Friday, May 26, 2017

Basic Training Concepts

Most of my blog posts thus far has covered advanced concepts for running.  What I decided to post today is some very basic concepts to training in general that will pull together all these other more advanced concepts.

Adaption to Training


So let's start with what is training?

The basic idea is that you are currently in some basic level of fitness (or lack of fitness).  You have some goal to reach,  For example, you want to lose weight, or you want to be able to run a mile without walking, or running out of breath. Maybe you want to run a 5K or a half marathon some day.  Your current fitness level is unsatisfactory and you want to train so that your future fitness level will enable you to reach your goal.

If you want to run a mile without walking or breathing heavy, you know you have to do a bit of running on a consistent basis so that in say, 12 weeks, your fitness level improves so that you are able to run that mile without walking or breathing heavy.  So how do I get from point A (right now) to point B (in twelve weeks).  And there are great training plans that will help you do that.  For a very basic runner starting out, things like Jeff Galloway's run/walk/run method or a C25K plan will help you get there.  But can you break that plan down and explain in basic terms how that plan was created so that I can apply that to say training for a half marathon?  That is what this blog post will attempt to help you with.

So training is about two very simple things.  Create a stimulus in the area you want to improve upon in some sort of way so that you can recover and your body reaches a slightly new level of fitness.  Repeat over and over again in a span of say 12 weeks, so that by the end, your body has improved to the new level of fitness that you are happier with.

When you run for the first time, you are forcing your body to do something it may never have done before or haven't done in a very long time.  Very quickly your body feels worse.  You are huffing and puffing, you feel weak and maybe sore, and your mind feels very defeated, and you feel very awkward while doing it.  In other words, you endured something very short that is very uncomfortable to you.  This is very natural in the beginning of a training program. Nothing is wrong with you.

A lot of people go out in the beginning thinking that their first run should feel great and I should reach that runner's high. And if I don't, then I am either doing something wrong or maybe I wasn't meant to be a runner.

But you created a stimulus in your body.  Give your body a chance to recover with the proper rest and nutrition, then you are able to perform that activity again.  You only feel uncomfortable for a very short period.  Repeat the process enough times and you will be more proficient at that activity.  We call this adaption to the stimulus and the end result hopefully is improved fitness over time.

The thing you have to realize when creating a stimulus...  Whether you are running, swimming, lifting weights, playing a game of basketball...  performing any physical activity will temporarily make you weaker at the moment (this is an acute response to training).  You don't become a better runner from running.  You become a better runner from after you recovered from running.  You actually don't get stronger from lifting weights.  You get stronger after you recovered from lifting weights.  Keep lifting weights without the proper recovery (rest and nutrition) and you begin to get chronically weaker to the point of over training and you will find yourself injured from doing the very thing you thought was supposed to make you better.  It's all a stair step process of 1 small step backwards and 2 small steps forward.  Running is a step backwards, resting and getting good nutrition in you is the 2 steps forward.  The end result is a chronic response to training.

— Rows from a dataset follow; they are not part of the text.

Simulation summary

r²SCAN predicts that a single Sn impurity atom in glassy SiOₓ with x = 1.5 (charge state 0, averaged over cells) (remark: the glass is a bond-switching model; an electronic state is unsure) has a transition-state total magnetic moment for migration of 0 μB, a nearest-neighbor distance of Sn at the transition state of migration of 2.33 Å and a host strain energy at the saddle point of the hop of 1.53 eV.
HSE predicts that an adatom of Ni on free-standing monolayer 2H-MoS2 (remark: such sites, shapes and spins missed their lab check) has a M_tot (spin only, q = +1) of 1 μB, a nearest-neighbor distance of the Ni atom (to S) in the +1 charge state of 2.24 Å, a height of the Ni atom above the outermost atomic plane (q = +1) of 1.24 Å, a Ni Bader charge, charge state +1 of 0.64 e, a M_tot (spin only, q = 0) of 0.0 μB and a nearest-neighbor distance of the Ni atom (to S) in the 0 charge state of 2.11 Å.
HSE predicts that model 2 of an O vacancy with added 2 H near the a-SiO₂/a-InGaZnO₄ interface (in the amorphous SiO₂, 0.5 Å away from interface 2) (remark: one site in one model) has a net magnetic moment (spin only) in charge state +2 of 0.00 μB.
HSE gives Ti adsorbed on free-standing monolayer 1T-SnSe₂ (remark: the same atoms are lower as another defect; the spin is unsure; a carrier spreads over the cell; such sites, shapes and spins missed their lab check) a M_tot (spin only, q = 0) of 0.0 μB.
HSE predicts that Al on In's site with added H near the interface of amorphous Al2O3 on amorphous In3GaZn2O8 (6.6 Å into the amorphous In3GaZn2O8 from interface 1) (remark: one site in one model) has a net magnetic moment (spin only) in charge state +1 of 0.00 μB.
HSE predicts that O vacancy with added N near the amorphous HfO₂/amorphous InGaZn₄O₇ interface (in the amorphous HfO₂, 1.0 Å away from interface 1) (remark: one site in one model) has a net magnetic moment (spin only) in charge state +3 of 2 μB, a shortest bond distance from the N atom, to a neighbouring O, charge state +3 of 1.221 Å, an intrinsic atomic orbital charge, N atom, q = +3 of -0.15 e and a peak single-atom spin from Hirshfeld population analysis, on N, in the +3 charge state of 1.00 μB.
HSE gives O vacancy with added S near the amorphous Al₂O₃/amorphous InGaZnO₄ interface (in the amorphous Al₂O₃, 1.2 Å away from interface 1) (remark: one site in one model) a net magnetic moment (spin only) in charge state +2 of 0.00 μB, a shortest bond distance from the S atom, to a neighbouring O, charge state +2 of 1.68 Å and an intrinsic atomic orbital charge, S atom, q = +2 of 0.35 e.
HSE predicts that H interstitial close to the Si(111)/SiO₂ interface (depth of 0.1 Å in amorphous SiO₂ from interface 2, 2 Si neighbor(s) in charge state +1, 1 Si neighbor(s) in charge state -1) (remark: one site in one model) has a net magnetic moment (spin only) in charge state -1 of 0.00 μB, a shortest bond distance from the H atom, to a neighbouring Si, charge state -1 of 1.527 Å and an intrinsic atomic orbital charge, H atom, q = -1 of -0.19 e.
HSE predicts that an N vacancy close to the Si₃N₄/GaN interface for the two polar orientations of GaN (1.4 Å into GaN from interface 1, Ga-polarity (0001) face of GaN touching Si₃N₄, 4 bonds to Ga) (remark: one site in one model) has a net magnetic moment (spin only) in charge state +1 of 0.00 μB and a closest Ga–Ga distance across the vacancy at charge +1 of 3.03 Å.
HSE predicts that C on As's site in free-standing monolayer arsenene (buckled honeycomb) (remark: such sites, shapes and spins missed their lab check) has a M_tot (spin only, q = +1) of 0.0 μB, a nearest-neighbor distance of the C atom (to As) in the +1 charge state of 1.94 Å, a C Bader charge, charge state +1 of -1.02 e, a M_tot (spin only, q = 0) of 1 μB, a nearest-neighbor distance of the C atom (to As) in the 0 charge state of 1.97 Å and a C Bader charge, charge state 0 of -1.05 e.
HSE predicts that an O vacancy near the interface of SiO2 on 4H-SiC(11-20) (2.0 Å into the amorphous SiO2 from interface 1, at a site bonded to 2 Si) (remark: one site in one model) has a net magnetic moment (spin only) in charge state +1 of 1 μB, a closest Si–Si distance across the vacancy at charge +1 of 2.57 Å and a peak single-atom spin from Hirshfeld population analysis, on Si, in the +1 charge state of 0.28 μB.
HSE gives free-standing 2H-WS₂ monolayer containing Cr_W beside V_S (remark: may be a broken-symmetry spin state; such sites, shapes and spins missed their lab check) a M_tot (spin only, q = -1) of 1 μB.
HSE gives O vacancy with added N near the amorphous HfO₂/amorphous In₂O₃ interface (in the amorphous In₂O₃, 2.4 Å away from interface 1) (remark: one site in one model) a net magnetic moment (spin only) in charge state -1 of 0.00 μB, a shortest bond distance from the N atom, to a neighbouring In, charge state -1 of 2.084 Å and an intrinsic atomic orbital charge, N atom, q = -1 of -0.96 e.
HSE predicts that a Si dangling bond (backed by two Si and one O) with Sb in place of the Si near the interface of HfO2 on Si(001) (distance from interface 1 0.5 Å, within Si, upper (001) face adjoining HfO₂) (remark: one site in one model) has a net magnetic moment (spin only) in charge state 0 of 0.00 μB, a shortest bond distance from the Sb atom, to a neighbouring O, charge state 0 of 2.018 Å and an intrinsic atomic orbital charge, Sb atom, q = 0 of 0.61 e.
HSE predicts that an adatom of Cr on free-standing monolayer h-BN (remark: such sites, shapes and spins missed their lab check) has a M_tot (spin only, q = +1) of 5 μB, a nearest-neighbor distance of the Cr atom (to N) in the +1 charge state of 2.13 Å, a Cr Bader charge, charge state +1 of 0.86 e, a M_tot (spin only, q = 0) of 6 μB, a nearest-neighbor distance of the Cr atom (to B) in the 0 charge state of 3.97 Å and a Cr Bader charge, charge state 0 of 0.03 e.
HSE predicts that O-deficient site (V_O) with 2 H added, close to the monoclinic HfO₂(001)/a-SiO₂ interface (0.5 Å from interface 2, on the monoclinic HfO₂ side) (remark: one site in one model) has a net magnetic moment (spin only) in charge state +2 of 0.00 μB.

Doing nothing and your body will slowly make repeated steps backwards and make you weaker or less fit over time.  We call this atrophy.  The goal is hypertrophy, which is the goal to fitness training.




The 4 Training Focus Areas


When you are training to be a better runner, you are training 4 very basic focus areas at the same time.


  1. Physical
  2. Cardiovascular
  3. Mental and Neurological
  4. Chemical or Hormonal

Physical: When we talk about the physical focus area, we are talking about making the muscles, and your bones, and your tendons & ligaments all stronger.  This is your structural foundation.  You run or even walk for a long time, and your muscles will feel very sore as a result of creating microscopic tears in the muscles.  Again, this is an acute reaction to the physical stimulus of running or walking.  When you run, your feet come in contact to the ground causing ground force reactions which do acute damage to your bones. I think you get the picture.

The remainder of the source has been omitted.